Most of the players were offered contracts by the four regions - "It was like a cattle market," Davies said - although Gareth Thomas joined Toulouse. When Davies married Angharad a week later, he was out of a job. The Ospreys already had two international hookers, Barry Williams and Huw Bennett, so Davies rejoined his former club, Neath, in the Welsh Premiership, a league for semi-professionals and part-timers earning less than £10,000 a year. He resumed his day job with an electrical-engineering company, and also turned out occasionally for the Ospreys.

"Looking back on it, it was crazy. I'd come on for a half for the Ospreys for a Friday-night match in Scotland or wherever and then fly back to play for Neath on the Saturday afternoon. It was very hard. I was not really part of anything and I wasn't sure I wanted to continue. I was the Wales hooker and others were earning five times as much as me. It was all wrong."

Davies, who captained his country in 2003, scored a try, from a rolling maul no less, in Wales's heroic defeat by New Zealand in Cardiff in the autumn, but he was still in no-man's-land. A move to Paris to play for Stade Français was one way out of his predicament. "I went over there, they made me an attractive offer and everything was absolutely fine bar one thing - I would have to give up playing for Wales. It wasn't an easy decision, but in the end I just could not agree to it. I'm glad I didn't."

In December, Gloucester, who lost their hookers Olivier Azam and Chris Fortey to injury, rang Davies, and three days later he helped the West Country club beat Leicester in the sixth round of the Powergen Cup at Welford Road.

"The day before, the Ospreys offered me a contract and more money, but I had given Gloucester my word. I had mixed emotions, but it's been really good for me. The crowd at Kingsholm is fantastic.

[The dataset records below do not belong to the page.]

Relaxed structures: C2/m BaBiO3(20-1) on 6H SiC(0001)A

2 cells of BaBiO3(20-1) on 8 of SiC(0001)A, with [1-12] along [11-20]; the film is strained by +0.2% and −0.2% in the plane and +0.1% along its normal. The learned potential PET-MAD placed the film on the substrate, for up to three pairs of terminations. DFT then relaxed up to 6 Å on each side of the interface, with the rest of the substrate held and the rest of the film rigid, and the same atoms of each slab alone.

The interface (20 Ba, 20 Bi, 72 C, 60 O and 72 Si atoms), relaxed in r2SCAN+rVV10:
244
Lattice="6.1485 0 0 0 10.6495 0 0 0 61.44" pbc="T T F"
Si 1.537 4.436 6.703
Si 4.611 9.761 6.703
C 4.613 0.781 7.627
C 0.095 3.606 7.63
C 2.977 3.601 7.625
C 1.539 6.105 7.627
C 3.17 8.93 7.63
C 6.051 8.926 7.625
C 1.538 0.886 7.752
C 4.612 6.211 7.752
Si 4.611 2.663 7.978
Si 1.537 7.988 7.978
Si 0.089 0.048 8.321
Si 2.987 0.052 8.321
Si 1.537 2.557 8.324
Si 3.163 5.373 8.321
Si 6.061 5.377 8.321
Si 4.611 7.882 8.324
C 4.616 2.662 10.029
C 1.542 7.987 10.029
C 1.539 2.667 10.204
C 0.008 5.324 10.199
C 3.074 5.32 10.201
C 4.613 7.992 10.204
C 3.083 10.648 10.199
C 6.148 10.645 10.201
Si 1.54 0.885 10.786
Si 4.615 0.898 10.756
Si 3.088 3.541 10.757
Si 6.14 3.546 10.755
Si 1.541 6.223 10.756
Si 4.615 6.21 10.786
Si 0.014 8.866 10.757
Si 3.066 8.87 10.755
C 1.537 0.887 12.655
C 4.611 0.887 12.655
C 0 3.55 12.655
C 3.074 3.55 12.655
C 1.537 6.212 12.655
C 4.611 6.212 12.655
C 0 8.875 12.655
C 3.074 8.875 12.655
Si 0 1.775 13.281
Si 3.074 1.775 13.281
Si 1.537 4.437 13.281
Si 4.611 4.437 13.281
Si 0 7.1 13.281
Si 3.074 7.1 13.281
Si 1.537 9.762 13.281
Si 4.611 9.762 13.281
C 0 1.775 15.166
C 3.074 1.775 15.166
C 1.537 4.437 15.166
C 4.611 4.437 15.166
C 0 7.1 15.166
C 3.074 7.1 15.166
C 1.537 9.762 15.166
C 4.611 9.762 15.166
Si 0 0 15.797
Si 3.074 0 15.797
Si 1.537 2.662 15.797
Si 4.611 2.662 15.797
Si 0 5.325 15.797
Si 3.074 5.325 15.797
Si 1.537 7.987 15.797
Si 4.611 7.987 15.797
C 0 0 17.688
C 3.074 0 17.688
C 1.537 2.662 17.688
C 4.611 2.662 17.688
C 0 5.325 17.688
C 3.074 5.325 17.688
C 1.537 7.987 17.688
C 4.611 7.987 17.688
Si 0 1.775 18.312
Si 3.074 1.775 18.312
Si 1.537 4.437 18.312
Si 4.611 4.437 18.312
Si 0 7.1 18.312
Si 3.074 7.1 18.312
Si 1.537 9.762 18.312
Si 4.611 9.762 18.312
C 0 1.775 20.198
C 3.074 1.775 20.198
C 1.537 4.437 20.198
C 4.611 4.437 20.198
C 0 7.1 20.198
C 3.074 7.1 20.198
C 1.537 9.762 20.198
C 4.611 9.762 20.198
Si 1.537 0.887 20.824
Si 4.611 0.887 20.824
Si 0 3.55 20.824
Si 3.074 3.55 20.824
Si 1.537 6.212 20.824
Si 4.611 6.212 20.824
Si 0 8.875 20.824
Si 3.074 8.875 20.824
C 1.537 0.887 22.709
C 4.611 0.887 22.709
C 0 3.55 22.709
C 3.074 3.55 22.709
C 1.537 6.212 22.709
C 4.611 6.212 22.709
C 0 8.875 22.709
C 3.074 8.875 22.709
Si 1.531 2.661 23.338
Si 4.593 2.67 23.294
Si 0.003 5.322 23.348
Si 3.085 5.336 23.314
Si 1.538 7.973 23.332
Si 4.622 7.993 23.381
Si 3.076 10.647 23.367
Si 6.146 10.645 23.373
C 4.522 2.696 25.119
C 1.494 2.668 25.235
C 0.023 5.301 25.249
C 3.125 5.368 25.164
C 1.562 7.929 25.187
C 4.66 8.003 25.337
C 3.076 10.639 25.304
C 6.139 10.648 25.32
Si 6.052 3.511 25.806
Si 3.004 3.644 25.796
Si 1.531 0.897 25.885
Si 4.591 0.982 25.861
Si 1.595 6.138 25.873
Si 4.664 6.208 25.899
Si 3.05 8.825 25.896
Si 0.119 8.839 25.959
C 4.604 1.713 27.626
C 5.566 3.183 27.578
C 2.729 4.091 27.686
C 2.579 8.568 27.701
C 1.561 0.942 27.777
C 1.836 5.708 27.758
C 4.76 6.214 27.801
C 0.798 8.557 27.794
Si 2.853 2.221 28.236
Si 4.461 4.453 28.373
Si 0.091 1.792 28.517
Si 0.238 6.858 28.513
Si 3.128 6.918 28.473
Si 1.814 9.926 28.655
O 4.46 4.134 30.007
O 0.198 1.943 30.104
O 0.067 6.923 30.119
O 3.116 6.937 30.096
O 2.234 10.126 30.197
Bi 3.832 1.997 30.623
Ba 1.133 4.537 30.61
Ba 4.559 8.991 30.855
O 2.515 2.848 32.002
Bi 4.006 5.806 32.295
Bi 1.063 0.823 32.427
O 2.053 5.547 33.012
O 4.073 7.695 33.236
O 5.616 10.124 33.157
Ba 1.149 7.88 33.773
O 2.426 10.489 33.778
O 0.554 2.137 34.005
Ba 4.112 2.401 33.99
O 5.167 4.916 33.967
Bi 0.968 4.221 34.824
Bi 4.201 9.542 34.799
O 4.393 0.854 36.032
O 2.935 3.412 36.046
O 1.319 6.179 36.032
O 6.009 8.737 36.046
Ba 1.066 0.615 36.161
Ba 4.14 5.94 36.161
O 5.843 3.421 36.611
O 2.769 8.746 36.611
Bi 4.172 2.42 37.453
Bi 1.097 7.745 37.453
O 2.512 1.399 38.292
O 5.586 6.723 38.292
Ba 1.128 4.229 38.743
Ba 4.202 9.553 38.743
O 5.413 1.431 38.857
O 3.947 3.986 38.868
O 2.339 6.756 38.857
O 0.873 9.311 38.868
Bi 1.127 0.664 39.968
Bi 4.201 5.989 39.968
O 1.377 2.663 41.062
O 6.067 5.221 41.075
O 4.452 7.988 41.062
O 2.993 10.546 41.075
Ba 4.198 2.424 41.191
Ba 1.124 7.749 41.191
O 2.827 5.229 41.641
O 5.901 10.554 41.641
Bi 1.156 4.228 42.482
Bi 4.23 9.553 42.482
O 5.645 3.207 43.321
O 2.571 8.532 43.321
Ba 1.187 0.713 43.773
Ba 4.261 6.037 43.773
O 4.006 0.47 43.898
O 2.398 3.239 43.886
O 0.932 5.795 43.898
O 5.472 8.564 43.886
Bi 4.259 2.472 44.998
Bi 1.185 7.797 44.998
O 6.126 1.705 46.105
O 4.51 4.472 46.091
O 3.052 7.029 46.105
O 1.436 9.796 46.091
Ba 1.183 4.233 46.22
Ba 4.257 9.557 46.22
O 2.886 1.713 46.67
O 5.96 7.038 46.67
Bi 1.214 0.712 47.512
Bi 4.288 6.037 47.512
O 2.629 5.016 48.351
O 5.703 10.341 48.351
Ba 4.319 2.521 48.802
Ba 1.245 7.846 48.802
O 0.99 2.279 48.927
O 5.53 5.048 48.916
O 4.064 7.603 48.927
O 2.456 10.373 48.916
Bi 1.269 4.29 50.028
Bi 4.284 9.584 50.012
O 1.383 6.315 51.045
O 4.376 1.01 51.123
Ba 1.198 0.742 51.197
O 3.073 3.568 51.219
O 6.04 8.913 51.402
Ba 4.439 5.946 51.458
O 2.808 9.005 51.586
O 6.093 3.389 51.758
Bi 1.332 7.846 52.538
Bi 4.351 2.473 52.593
O 2.367 1.673 53.422
O 2.849 6.858 53.494
O 5.962 6.878 53.496
Ba 1.52 4.566 53.676
O 5.535 0.97 53.757
Ba 4.404 9.013 53.751
O 4.177 3.967 53.906
O 1.409 9.464 54.131
Bi 1.168 0.729 54.813

The strained slab of C2/m BaBiO3(20-1) alone (20 Ba, 20 Bi and 60 O atoms), relaxed in r2SCAN+rVV10:
100
Lattice="6.1485 0 0 0 10.6495 0 0 0 38.4" pbc="T T F"
Bi 3.968 2.517 6.863
O 1.497 9.942 7.823
O 4.512 4.229 7.865
O 5.173 1.292 7.982
Ba 1.016 4.804 8.037
Ba 4.101 9.305 8.049
O 2.294 2.31 8.067
O 2.62 6.885 8.065
O 5.657 7.027 8.276
Bi 0.998 0.753 9.091
Bi 4.106 6.06 9.187
O 5.714 10.175 10.097
O 2.609 4.921 10.171
Ba 1.076 7.912 10.277
O 2.53 0.068 10.437
O 0.659 2.311 10.429
Ba 4.077 2.515 10.436
O 5.514 5.175 10.511
O 3.865 7.667 10.58
Bi 1.072 4.314 11.71
Bi 4.17 9.624 11.676
O 4.398 0.962 12.764
O 2.939 3.52 12.777
O 1.324 6.287 12.764
O 6.014 8.844 12.777
Ba 1.071 0.723 12.893
Ba 4.145 6.047 12.893
O 5.848 3.528 13.342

It was like making a clean start."

Davies, who will become a father in two weeks, has 27 caps, and featured in the World Cup. "Wales have been building on what happened in Australia, and we have come a long way. A few years ago we would have caved in [against France]. We got off to a poor start and kept losing the ball in contact. At half-time there was no panic stations but we knew we had to do something, so we picked up the tempo and caused them a problems.

"The thing is, we are not playing at our best and we are going to have to improve. Scotland gave France a hell of a game in Paris and they're going to be very difficult to beat in Edinburgh. Nobody in the squad is talking about the Slam. Our focus is on the next game."

Davies, who comes from Nantgaredig, a little village in Carmarthenshire, where his mother runs the post office, has never been so popular. "They are brilliant times," he said, "with huge matches every week. With a bit of self-belief and support from family and friends I have lived to tell the tale."